It was a typical August Friday “dog day” afternoon for Sandy and Dennis Stern, longtime residents of Yawkey Lake in Hazelhurst, as they enjoyed a warm day on their deck.
Joining them on that Friday was Chandler, the 8-year-old yellow Lab who was lazily napping on the deck like she likes to do.
That was until Sandy finally realized that Chandler was no longer napping. Chandler had been nervously and anxiously running back and forth from the deck to the lake and back again when Sandy realized
that something was not quite right.
“Chandler is a very receptive dog who knows people very well. She’s the friendliest of friendly,” Keith Stern, Sandy and Dennis’s son, said.
Keith is Chandler’s master, but the dog was spending the day with Keith’s parents, “Grandma and Grandpa.”
“She spends a lot of time with us,” Sandy said.
It was Chandler’s heightened receptors that finally got Sandy’s attention. Chandler’s anxious movements and back and forth from the water’s edge to the deck and back again was enough to convince Sandy to follow her from the deck and down to the water’s edge where she saw a canoe capsized and several people struggling in the water.
“Chandler was acting antsy and frantic because she could hear the people yelling in the water,” Sandy said.
Calling to her husband, Dennis, he too came down to the lake to survey the situation.
Realizing quickly that the people in the water needed help, Dennis jumped into the family pontoon boat and made his way toward the canoe.
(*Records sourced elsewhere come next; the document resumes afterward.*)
# Surrogate-model predictions for materials that may not exist

crystal  symmetry  system  theory  remark  result
(10$\bar{1}$0) PdAuTl$_3$ surface  P3m1  -  ML-r2SCAN+rVV10  -  work function Φ 3.83 eV
amorphous Co$_{47}$Ni$_{28}$Al$_{25}$  -  -  ML-r2SCAN  a learned potential made the glass; the modulus is about 15% above a fully relaxed glass's  Young's modulus of elasticity 145 GPa
NiAl(110) on Mo-ended Mo3Si(110) (A15 structure)  -  -  ML-r2SCAN+rVV10  this method failed a lab check  work of interfacial separation per unit area 3.81 J/m^2
(210) AgBr surface  Fm$\bar{3}$m  from the bulk band edges  ML-r2SCAN  -  VBM depth below vacuum 5.94 eV
P2$_1$/c NdS$_2$ (100)/I$\bar{4}$ Cu$_2$ZnSnS$_4$ (001), coincidence cell 2  -  -  ML-r2SCAN+rVV10 with HSE06 band edges  4f levels left out  valence band offset ΔE$_v$ (positive if lower in Cu$_2$ZnSnS$_4$) -0.46 eV
V(110) on ZnGa2O4(001) (spinel structure)  -  -  ML-r2SCAN+rVV10 with HSE06 band edges  -  n-type SBH 0.28 eV
GaAs/Hg$_x$Zn$_{1-x}$S (x = 0.625) interface on a (001) GaP$_{0.875}$Sb$_{0.125}$ substrate  -  -  ML-HSE06+SOC  this method failed a lab check  conduction band offset ΔE$_c$ (positive if lower in GaAs) -1.05 eV
BaMg$_3$CoRh  P6$_3$mc  -  ML-r2SCAN  -  plasma frequency ω$_p$ 2.29 eV
CuTi/a-ZrO$_2$  -  -  ML-r2SCAN  a learned potential made the glass  work of separation with slabs frozen at the interface geometry 3.74 J/m^2
Zn2CHF  P-3m1  -  ML-r2SCAN+rVV10  -  shear modulus 21.5 GPa
(011) V$_3$Cr$_2$Ru$_3$ surface  Immm  -  ML-r2SCAN  -  surface energy σ 2.83 J/m^2
LaHfRu$_2$Zn  I$\bar{4}$m2  -  ML-r2SCAN  -  shear modulus 24.8 GPa
(2$\bar{1}$$\bar{1}$3) PbZnMnF$_6$ surface  R3  -  ML-r2SCAN  -  surface energy σ 0.44 J/m^2
NbSe$_2$/1L ZrS$_2$ junction  -  -  ML-r2SCAN+rVV10 with HSE06 band edges  this method failed a lab check  n-type SBH 0.69 eV
Ta2Nb3C4  C2/m  (51-1) surface  an ML model of the study of adsorption in HSE06 (starting from r2SCAN's structures)  -  HSE06 ΔE$_{ads}$(O) -1.45 eV
Cs$_3$Te$_2$S  C2/m  -  ML-r2SCAN  -  Tr(κ$_L$)/3 of the isotopically pure material at room temperature (BTE, r2SCAN functional) 0.38 W/m-K
amorphous Ge$_{19}$Si$_7$As$_{12}$S$_{62}$  -  -  ML-r2SCAN+D3  a learned potential made the glass  predicted band gap E$_g$ excluding band-tail states 2.35 eV
SrMoO$_4$  I4$_1$/a  C substituting for O  ML-r2SCAN with HSE06 band edges  further charges may be stable  (1+/0) defect level above the top of the valence band 3.35 eV
amorphous Al58P20Ca14N8 oxide  -  -  ML-r2SCAN+rVV10  a learned potential made the glass  volumetric mass density 2.94 g cm⁻³
Y$_2$Pb$_2$Zn$_{15}$  R$\bar{3}$m  -  ML-r2SCAN  -  shear modulus 44.7 GPa
F-43m TaRuSb(100) on I-42d AgGaTe2(110)  -  -  ML-r2SCAN+rVV10 with HSE06 band edges  -  valence band offset ΔE$_v$ (positive if lower in AgGaTe$_2$) -0.07 eV
CaNi$_3$(GeO$_3$)$_4$  R32  interstitial O, Δμ at the growth limit of lowest defect ΔH$_f$  ML-r2SCAN with HSE06 band edges  further charges may be stable  formation energy with the Fermi level at midgap 2.99 eV
amorphous Si$_{14}$As$_{10}$Te$_{56}$Se$_{20}$  -  -  an ML model of a learned potential  -  volumetric mass density 4.70 g cm⁻³
Na$_3$PS$_4$  Pnma  at T = 300 K  ML-r2SCAN+rVV10  -  lattice thermal conductivity κ$_{pure}$ of isotopically pure material 0.69 W/m-K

What he found was the mother and a child clinging to the capsized canoe and the father of the family on his way back from shore to the canoe; he had already made it to shore with two of their young children and was on his way back to the canoe to help his wife and other child.
Dennis helped the mother and child onto the pontoon boat and then assisted the father in getting the canoe back to shore.
“There weren’t a lot of words exchanged because I think the family was a bit traumatized,” Sandy said.
When everyone was on shore, it was decided that nobody needed emergency care, thank yous were given and after the family had a chance to dry off a bit and get their wits about them they were gone.
“We’ve lived on the lake for 22 years. It’s a small, quiet lake and we don’t see a lot of activity,” Sandy said.
She also said that they didn’t know the family and figured they were visiting and staying at a cottage for the weekend.
But had it not been for Chandler and her Lassie-like behavior, the Sterns would never have known that the family had capsized their canoe and needed help.